It reflects the Swiss Arbitration Centre’s updated Practice Note guidance and observed practice trends through the first half of the year.

Overview of the Process and Who It Applies To

Interim relief, sometimes called provisional or protective measures, covers any order designed to preserve the status quo, prevent irreparable harm, or secure the effectiveness of a future award while arbitral proceedings are pending. In Swiss‑seated arbitration the most commonly sought forms are:

  • Injunctive relief. Orders requiring a party to do, or refrain from doing, a specific act (e.g., cease a competing tender, stop transferring IP rights).
  • Freezing orders. Asset‑preservation measures that prevent dissipation of funds, securities, or real property.
  • Evidence preservation. Orders compelling production, inspection, or safeguarding of documents, data, or physical evidence at risk of destruction.
  • Security for costs or claims. Requiring a party to post a bond, bank guarantee, or cash deposit to protect against non‑payment of an eventual award.

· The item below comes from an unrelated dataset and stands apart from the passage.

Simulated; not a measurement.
{"formula": "MnSeS", "space_group": "R3m", "property": "phonon spectrum", "method": {"name": "harmonic phonons by finite displacements in r²SCAN+rVV10", "program": "The DFT code for the forces and phonopy 4.13 for the interpolation, with our own scripts for the force constants and sums", "known_error": "In our tests of r²SCAN on magnetic insulators, mostly with a U, the highest optical frequency at Γ, without any longitudinal shift, was typically 1% from the measured one and at worst 35% (17 crystals), and the entropy, which lacks the spins' part, up to 22% too low (4)."}, "notes": ["The force constants are from frozen waves at 6 distinct wavevectors, on a superlattice that is at least 6 Å across. One 10.5 Å across wasn't run, since it might have passed our limits on one calculation's memory, time or number of runs. The softest waves were calculated again with more k-points.", "In its magnetic state the force constants repeat in a cell 2 times the primitive one, in which modes are counted.", "The band gap in r²SCAN+rVV10 is too small for Born charges, so the LO–TO splitting is left out near Γ, and the top of each band of modes may be too low. So may the highest frequency, and any gap between the bands may be too wide or not be real.", "The modes are counted in a larger cell than the crystal's primitive one, and each wave holds several of the crystal's own. So Γ, the zone's boundary and a wave that doubles the cell are here the larger cell's, and no frequency counts as the crystal's value at one of those.", "The sums over the modes are given whether or not the crystal survives to each temperature, and leave out anharmonicity, thermal expansion and the spins' part.", "An instability between the calculated wavevectors could be missed, as could a weak one to a uniform strain.", "The Debye temperature is that of a Debye spectrum with the same mean frequency, and can lie far from the usual one, which rests on the sound waves.", "Wavevectors q are in the reciprocal axes of the conventional cell.", "The remaining notes are on the crystal's structure and ground state.", "A non-collinear magnetic order, of which none was calculated, may be lower.", "r²SCAN+rVV10 can choose the wrong magnetic order, or give one to a crystal that really has none."], "caution": "Some of these results are doubtful; see the notes after them.", "values": {"has_imaginary_modes": false, "highest_frequency_cm-1": 363, "dispersion_in_the_larger_cell_cm-1": {"(ζ, 0, 0)": {"ζ = 0": [0, 0, 0, 109, 112, 150, 185, 190, 191, 215, 231, 244, 253, 275, 292, 301, 335, 361], "ζ = 3/8*": [33, 41, 68, 98, 100, 142, 183, 190, 199, 217, 231, 240, 255, 272, 300, 306, 339, 352], "ζ = 3/4*": [61, 66, 70, 82, 109, 123, 182, 189, 208, 219, 230, 236, 259, 268, 304, 313, 339, 341], "ζ = 9/8*": [42, 43, 68, 97, 103, 138, 183, 189, 199, 219, 231, 238, 257, 272, 297, 303, 339, 353], "ζ = 3/2": [22, 22, 53, 108, 112, 152, 184, 189, 191, 213, 231, 240, 256, 276, 293, 303, 335, 363]}, "(ζ, ζ, 0)": {"ζ = 0": [0, 0, 0, 109, 112, 150, 185, 190, 191, 215, 231, 244, 253, 275, 292, 301, 335, 361], "ζ = 1/6*": [75, 77, 102, 104, 120, 127, 188, 190, 207, 215, 225, 230, 270, 276, 309, 314, 330, 333], "ζ = 1/4*": [71, 84, 110, 125, 135, 142, 184, 191, 210, 214, 222, 231, 280, 285, 302, 304, 318, 338], "ζ = 1/3*": [73, 94, 120, 132, 141, 153, 187, 195, 211, 221, 224, 232, 286, 289, 294, 303, 311, 327], "ζ = 1/2": [108, 111, 118, 118, 153, 155, 194, 197, 217, 220, 230, 230, 264, 269, 299, 302, 337, 340]}, "(0, 0, ζ)": {"ζ = 0": [0, 0, 0, 109, 112, 150, 185, 190, 191, 215, 231, 244, 253, 275, 292, 301, 335, 361], "ζ = 3/8*": [8, 8, 20, 109, 111, 150, 184, 190, 191, 214, 231, 243, 253, 275, 292, 301, 335, 362], "ζ = 3/4*": [15, 16, 37, 110, 111, 151, 184, 189, 191, 214, 231, 242, 254, 275, 293, 302, 335, 362], "ζ = 9/8*": [20, 21, 48, 108, 112, 152, 184, 189, 191, 213, 231, 240, 255, 276, 293, 303, 335, 363], "ζ = 3/2": [22, 22, 53, 108, 112, 152, 184, 189, 191, 213, 231, 240, 256, 276, 293, 303, 335, 363]}}, "density_of_states": {"bin_width_cm-1": 20, "percent_of_modes": [0, 1, 2, 3, 5, 9, 6, 6, 0, 12, 10, 12, 1, 6, 9, 8, 7, 2, 0]}, "mean_frequency_cm-1": 207, "mean_frequency_by_element_cm-1": {"Mn": 220, "Se": 152, "S": 249}, "debye_temperature_of_the_mean_frequency_K": 397, "widest_gap_cm-1": 27, "branch_groups": [{"branches": 6, "range_cm-1": [0, 155], "kinetic_energy_percent": {"Se": 61, "Mn": 28, "S": 11}}, {"branches": 6, "range_cm-1": [182, 244], "kinetic_energy_percent": {"Se": 36, "S": 34, "Mn": 30}}, {"branches": 6, "range_cm-1": [253, 363], "kinetic_energy_percent": {"S": 55, "Mn": 42}}], "zero_point_energy_meV_per_atom": 38.5, "vibrational_free_energy_meV_per_atom": {"50 K": 38, "100 K": 35, "200 K": 20, "298 K": -5, "600 K": -124, "1000 K": -340}, "vibrational_entropy_J_per_K_mol_atoms": {"50 K": 2.4, "100 K": 8.4, "200 K": 20.2, "298 K": 28.8, "600 K": 45.4, "1000 K": 58.0}, "isochoric_heat_capacity_J_per_K_mol_atoms": {"50 K": 4.9, "100 K": 12.9, "200 K": 20.4, "298 K": 22.7, "600 K": 24.4, "1000 K": 24.7}, "isochoric_specific_heat_at_298_K_J_per_g_K": 0.411, "mean_on_site_force_constant_N_per_m": {"Mn": 182, "Se": 124, "S": 127}}, "structure": {"cell": {"a": 3.421, "c": 17.693}, "sites": [["Mn", "3a", 0, 0, 0], ["Se", "3a", 0, 0, 0.2501], ["S", "3a", 0, 0, 0.7381]], "relaxed_in": "r²SCAN+rVV10", "starting_structure": "a calculated one from the Alexandria database"}, "ground_state": {"method": "r²SCAN+rVV10", "program": "dft", "energy_above_hull_meV_per_atom": 8, "magnetic_order": "antiferromagnetic"}, "notes_on_the_results": {"notes": ["With so small a gap the electrons are smeared by 0.15 eV, as a metal's are, which can put some of them across it.", "At Γ the optical modes are at 109, 112, 150, 185, 190, 191, 215, 231, 244, 253, 275, 292, 301, 335 and 361 cm⁻¹.", "On the zone's boundary, where a wave doubles the cell, the lowest mode at each point is 22 cm⁻¹ at q = (0, 0, 3/2), 61 cm⁻¹ at q = (1/4, 0, 1/4), 65 cm⁻¹ at q = (0, 1/4, 5/4), 100 cm⁻¹ at q = (1/4, 1/4, 3/4) and 108 cm⁻¹ at q = (1/2, 0, 1/2). The softest has 48% of its kinetic energy on Se, 33% on Mn and 19% on S, and moves the atoms mostly perpendicular to c.", "The displacements are rough, since they rest on long waves that slide layers, chains or molecules past one another.", "The forces are those of its calculated antiferromagnetic order at 0 K.", "The dispersion's lines are in the reciprocal axes of the conventional cell, and run from Γ up to the wave that doubles the cell in which modes are counted, so each point also has the modes that are folded onto it. A point with * is interpolated, which is least sure for the lowest branches, and can make a real mode imaginary. On a superlattice under 10 Å across, a low mode with * can be off by half or more, as one was in our test of HfVGe. The moments make some equivalent directions unlike. Each line is only one of those, and its indices don't say which. Without the LO–TO splitting, its longitudinal modes may be too low at ζ = 0, and any interpolated point is less sure.", "The remaining notes are on the crystal's structure and ground state.", "The crystal's relaxation began in space group Cm with 3 atoms in the primitive cell, and ended within 0.03 Å of the higher symmetry of space group R3m.", "In its magnetic order, a distortion strains the crystal by up to 0.4% and shifts atoms by up to 0.02 Å, which is averaged out in the structure that is given.", "Calculated moments can open a gap as narrow as this crystal's in one that is really a metal, as r²SCAN's do in TaSe₂, though a real gap may also be wider."]}, "run_times": {"this_property": ["r²SCAN+rVV10 single point, 110 runs (spin-polarised): from 69 s (12 atoms, 440 k-points) to 3.6 min (24 atoms, 220 k-points) on 16 vCPUs (AMD EPYC), summing to 4.1 h.", "phonopy, phonon spectrum and thermal properties from given force constants (6 atoms): 2 s on 4 vCPUs (AMD EPYC).", "phonopy, phonon density of states from given force constants (6 atoms): 2 s on 4 vCPUs (AMD EPYC).", "phonopy, phonon dispersion from given force constants (6 atoms): 1 s on 4 vCPUs (AMD EPYC).", "Together these used 65 vCPU-hours."]}}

Both claimants and respondents may apply for interim measures. The choice of forum, emergency arbitrator (EA), the already‑constituted tribunal, or a cantonal state court, depends on timing, the nature of the relief, and enforceability considerations. The Swiss Rules grant broad power to emergency arbitrators and tribunals to order any measure they consider necessary (Swiss Rules, Article 29). The CPC (Articles 261–269) empowers Swiss courts to order provisional measures even where an arbitration agreement exists, and PILA expressly preserves the right of parties to seek court assistance.

The grounds typically required across all three fora are: (i) a prima facie case on the merits or jurisdiction; (ii) urgency and a risk of irreparable or not easily reparable harm; and (iii) a balance of interests (proportionality) favouring the applicant. An applicant who cannot demonstrate all three is unlikely to succeed regardless of forum.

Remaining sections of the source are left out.